Scottish Limited Partnership (SLPs) (as well as English Limited Partnerships) are a type of business structure formed under the Limited Partnership Act 1907. Unlike English Limited Partnership, SLPs have separate legal personality meaning they can, among other things, enter into contracts and own property in their own name. It was partly this distinction that resulted in the Persons of Significant Control regime (designed to improve transparency of UK corporate entities) being extended in 2017 to apply to SLPs (but not English Limited Partnerships).
Negative publicity surrounding the use of SLPs is nothing new. The government department for Business, Energy, and Industrial Strategy (BEIS) published a consultation and call for evidence in January 2017. It was concluded from the responses to that consultation that there was a continuing need for limited partnerships to facilitate legitimate commercial transactions but that concerns remained about the prevalence of limited partnerships (and particularly SLPs) in large scale international money laundering schemes.
BEIS reported that according to the National Crime Agency SLPs played a part in a disproportionately high number of suspected criminal activities. They also said that five individuals were responsible for registering over 50 per cent of all SLPs registered between January 2016 and May 2017. BEIS have therefore launched a further call for evidence on proposed reform to limited partnerships which closes on 23 July 2018.
The latest consultation sets out several proposed reforms that would apply to limited partnerships, including SLPs.

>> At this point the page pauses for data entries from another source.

Values estimated by a neural network for materials that may not exist

Calculations on Gd4Sb8AtI3O16 (space group P4/mmm) with ML-hybrid DFT (HSE06) yield an estimated min. direct gap (incl. SOC) of 1.70 eV.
Output of a DFT surrogate for materials that may not exist:

orthorhombic RbH2BiAs4 (No. 65) by ML-r2SCAN+rVV10 → cohesive energy (E_coh) 2.61 eV atom⁻¹
monoclinic cerium actinium sulfide (CeAc3S6) (No. 11), (30-1)-oriented surface by ML-DFT-r2SCAN → predicted surface gap 0.30 eV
ML estimates for possibly hypothetical materials (not calculations)

Calculations on CsF5NaNbO (Pna21, no. 33) with ML-r2SCAN yield an electronic part of the relative permittivity (εel) of 2.22.
Calculations on F20Hg3Nd3Pr3 (Pbam, no. 55) with ML-HSE06 yield an electronic part of the relative permittivity (εel) of 2.89.
Calculations on CeS8Th3 (I4/mmm, no. 139) with ML-HSE06 yield an electronic part of the relative permittivity (εel) of 7.97.
With ML-HSE06, we obtain for Ba2CoNbO6 (Fm-3m, no. 225) an electronic part of the relative permittivity (εel) of 5.45.
Calculations on ordered LiSn0.5Ge0.5S2 (Cm, no. 8) with ML-HSE06 yield an electronic part of the relative permittivity (εel) of 5.97.
Calculations on AlNNiO (Cmc21, no. 36) with ML-HSE06 yield an electronic part of the relative permittivity (εel) of 4.76.
With ML-r2SCAN, we obtain for B7Bi15I7La7O40 (C2/m, no. 12) an electronic part of the relative permittivity (εel) of 5.27.
Calculations on Fe2GaMnO6 (P21/c, no. 14) with ML-r²SCAN+U and HSE06 yield an electronic part of the relative permittivity (εel) of 5.45.
With ML-r²SCAN and r²SCAN+rVV10, we obtain for CdC4N2H4Cl2 (C2/m, no. 12) an electronic part of the relative permittivity (εel) of 3.17.
With ML-HSE06, we obtain for AgGaS3Zn (P-1, no. 2) an electronic part of the relative permittivity (εel) of 5.47.
Calculations on BaCuO10Si4 (P4/ncc, no. 130) with ML-HSE06 yield an electronic part of the relative permittivity (εel) of 2.57.
Calculations on YTa2NbO6 (Cmcm) with ML-r2SCAN yield an ε∞ (r2SCAN) of 7.95.
With ML-r2SCAN, we obtain for Fr9H28K3Os3W (Fmm2, no. 42) an electronic part of the relative permittivity (εel) of 3.35.
Calculations on ordered Mg0.25Zn0.25Cd0.5Te (I-4, no. 82) with ML-r2SCAN yield an ε∞ (r2SCAN) of 6.78.
With ML-r²SCAN and r²SCAN+rVV10, we obtain for As3Ca3Cs2InSb (P21, no. 4) an electronic part of the relative permittivity (εel) of 7.30.
With ML-HSE06, we obtain for ScBO3 (R-3c) an electronic part of the relative permittivity (εel) of 3.37.
Calculations on CdLaSbSe (P3m1, no. 156) with ML-r2SCAN yield an ε∞ (r2SCAN) of 10.4.
With ML-r²SCAN0, we obtain for Ba2O4Ru (I4/mmm, no. 139) an electronic part of the relative permittivity (εel) of 5.39.
With ML-HSE06, we obtain for Cr3Na4NpS8 (R-3m, no. 166) an electronic part of the relative permittivity (εel) of 5.97.
Calculations on BiInO6Te (P321, no. 150) with ML-r²SCAN and HSE06 yield an electronic part of the relative permittivity (εel) of 4.48.
Calculations on KLu4V8Ag2O30 (P1) with ML-r²SCAN+U and HSE06 yield an electronic part of the relative permittivity (εel) of 4.43.
With ML-r2SCAN, we obtain for Bi8O21Sb2W (P212121, no. 19) an ε∞ (r2SCAN) of 5.46.
With ML-HSE06, on the structure from r²SCAN+U, we obtain for TiIrO3 (P-1) an electronic part of the relative permittivity (εel) of 8.9.
With ML-PBEsol+U, we obtain for CuLa2O4 (I4/mmm, no. 139) an electronic part of the relative permittivity (εel) of 6.60.
Calculations on F10Ga2PtV (Cmcm, no. 63) with ML-r2SCAN yield an electronic part of the relative permittivity (εel) of 2.80.
Calculations on F6O4SnZr3 (Fm-3m, no. 225) with ML-HSE06 yield an electronic part of the relative permittivity (εel) of 4.01.
Calculations on B2KLaLi2S6 (P1, no. 1) with ML-HSE06 yield an electronic part of the relative permittivity (εel) of 3.92.
Calculations on Al7ClMn3O13 (R3c, no. 161) with ML-HSE06 yield an electronic part of the relative permittivity (εel) of 3.08.
Calculations on MnO5Se (P21, no. 4) with ML-HSE06 yield an electronic part of the relative permittivity (εel) of 4.87.
Calculations on AsGd2Mn2O2P (P1, no. 1) with ML-r²SCAN and HSE06 yield an electronic part of the relative permittivity (εel) of 8.4.
With ML-r²SCAN and r²SCAN+rVV10, we obtain for CH3Cl3S (P21/c, no. 14) an electronic part of the relative permittivity (εel) of 2.89.
Calculations on F6RhZr (Fm-3m, no. 225) with ML-r²SCAN+U and HSE06 yield an electronic part of the relative permittivity (εel) of 2.31.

Approximate values from a learned model for materials that may not exist (not calculations).

| Compound | Space group | System | Functional | Remark | Result |
|---|---|---|---|---|---|
| Rh3Ir2 | R-3m, rhombohedral | - | ML-r2SCAN | - | ΔH_f -0.01 eV/atom |
| Sb4Se3S3 | Pmc21 | F on Se's site, in the growth that favours it most | ML-r²SCAN+rVV10 with HSE06 band edges | further charges may be stable | defect formation energy E^f for a mid-gap Fermi level 0.33 eV |
| Ru2VPb | Fm-3m | (221) surface | ML-r2SCAN | - | fluorine adsorption energy calculated with the r²SCAN functional -1.50 eV |
| MnGaGe | P4/nmm, tetragonal | manganese vacancy migration, path: the easiest | ML-r²SCAN on a learned potential's paths | - | migration energy ΔE_m 1.43 eV |
| bilayer CoPtP4 | - | - | ML-r²SCAN+rVV10 | this method failed a lab check | work of separation 0.547 J/m^2 |
| MgZrN2 | I41/amd, tetragonal | hydrogen interstitial | ML-r²SCAN with HSE06 band edges | further charges may be stable | (1+/0) defect level above the top of the valence band 1.60 eV |
| ML α-In2Se3 (octahedral In down) on a TiC(100) electrode | - | - | ML-r²SCAN+rVV10 | - | ideal work of separation (unrelaxed) 0.57 J/m^2 |
| AgLaSe4 | P4/nbm, tetragonal | - | ML-r²SCAN+rVV10 | - | hole effective mass m_p* 0.51 m₀ |
| Mo4InSn12 | Im-3, cubic | - | ML-r2SCAN | - | estimated band gap E_g 0.00 eV |
| glassy Si0.45Al0.39Mg0.16O1.65 | - | - | ML-r2SCAN | a learned potential made the glass | estimated bandgap with tail states 4.36 eV |
| Ba6Ag9I6Br9F5 | Pmmm, orthorhombic | - | ML-r²SCAN+rVV10 | - | K_0 34.8 GPa |
| Rb3BO | P-3m1, trigonal | (0001) face | ML-r2SCAN | - | surface energy γ 0.08 J/m^2 |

Compound; Space group; Method; DOS(EF) [per eV per atom]
Sc5Pt2In4; #55; ML-DFT-r2SCAN; 0.500
HfZrC; F-43m; ML-DFT-r2SCAN; 0.371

ML estimates:

[ML-r²SCAN+rVV10] K₄Mo₂OCl₁₀ in I4/mmm, calculated at 300 K: isotopically pure lattice thermal conductivity = 0.56 W m⁻¹ K⁻¹
[ML-r²SCAN+rVV10] Cs₂MnSnSe₄ in Fddd, (131) slab, from the bulk band edges: E_vac − E_VBM = 4.93 eV
[ML-r²SCAN+rVV10] CsKAsP₂ in P2₁2₁2₁: estimated band gap E_g = 1.27 eV
[ML-r2SCAN meta-GGA] Sc₄Ni₃Cu in P4/mmm, (103) slab: surface energy per unit area = 1.53 J/m^2
[ML-r2SCAN meta-GGA] Zr₂₄PH₄N₃ in I-43m: compression modulus = 119 GPa
[ML-r2SCAN meta-GGA] AgHg₂GaTeCl₃ in P-1, (01-1) slab: surface energy per unit area = 0.11 J/m^2
[an ML model of a dielectric-dependent hybrid with spin–orbit coupling] β-In₀.₅Al₁.₅O₃/β-AlGa₀.₅In₀.₅O₃ heterojunction (substrate: β-Al₀.₂₅Ga₁.₇₅O₃(001)) (remark: this method failed a lab check): barrier height for electrons going from β-Al₁.₅In₀.₅O₃ to β-AlIn₀.₅Ga₀.₅O₃ = -0.70 eV
[ML-r2SCAN meta-GGA] a-Co₀.₅₇Ta₀.₃₆Hf₀.₀₇ (remark: a learned potential made the glass; the modulus is about 15% above a fully relaxed glass's): modulus of elasticity = 154 GPa
[ML-r2SCAN meta-GGA] a-ZrO₂–crystalline W₃Al interface (remark: a learned potential made the glass): unrelaxed work of separation = 3.10 J/m^2
[an ML model of a learned potential] melt-quenched amorphous Si₀.₄₇Mg₀.₄₄Ti₀.₀₉O₁.₅₆: mass density (ρ) = 2.67 g/cm3
[ML-r²SCAN+rVV10] Cmcm BaPdS₂ (110)/P6₃/mmc MoTe₂ (0001) interface (remark: this method failed a lab check): work of separation = 0.35 J/m^2
[ML-r²SCAN+rVV10] melt-quenched amorphous Ge₀.₃₅Sb₀.₁₇S₀.₄₈ (remark: a learned potential made the glass): per-atom formation energy = -0.14 eV per atom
Within ML-r2SCAN, WFeCoIr (Pmmm, #47) is found to have a reflectance at 550 nm of 64.8 %. Within ML-r2SCAN+U, PaMn₄NbFe₂O₁₂ (R3, #146) is found to have a D_calc of 6.00 g/cm3.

These can be summarised as follows:
◦Require limited partnerships to maintain a ‘principal place of business’ in the UK and to confirm this is up to date via annual statements; or
◦Permit the ‘principal place of business’ to be or be moved outside the UK, but require a service address to be maintained in the UK which could be used for the service of legal documents and such like.
The negative publicity surrounding SLPs has to some extent driven greater scrutiny over their use in corporate transactions much more quickly that any reform of the law has. Some may say that the proposed reforms on the whole are not exactly ground breaking, particularly when compared against the comparatively extensive reporting and transparency obligations on UK limited companies. However given the commercial importance of limited partnerships to UK private equity structures identified by BEIS, a balance clearly needs to be struck between driving out illegitimate use of limited partnerships to protect the integrity and reputation of doing business in the UK and maintaining a legal framework which makes the UK an attractive place to do business. It’s for that reason that SLPs are here to stay and that whatever reforms are ultimately implemented will be unlikely to require disclosure and/or reporting to the same extent as applies to UK limited companies.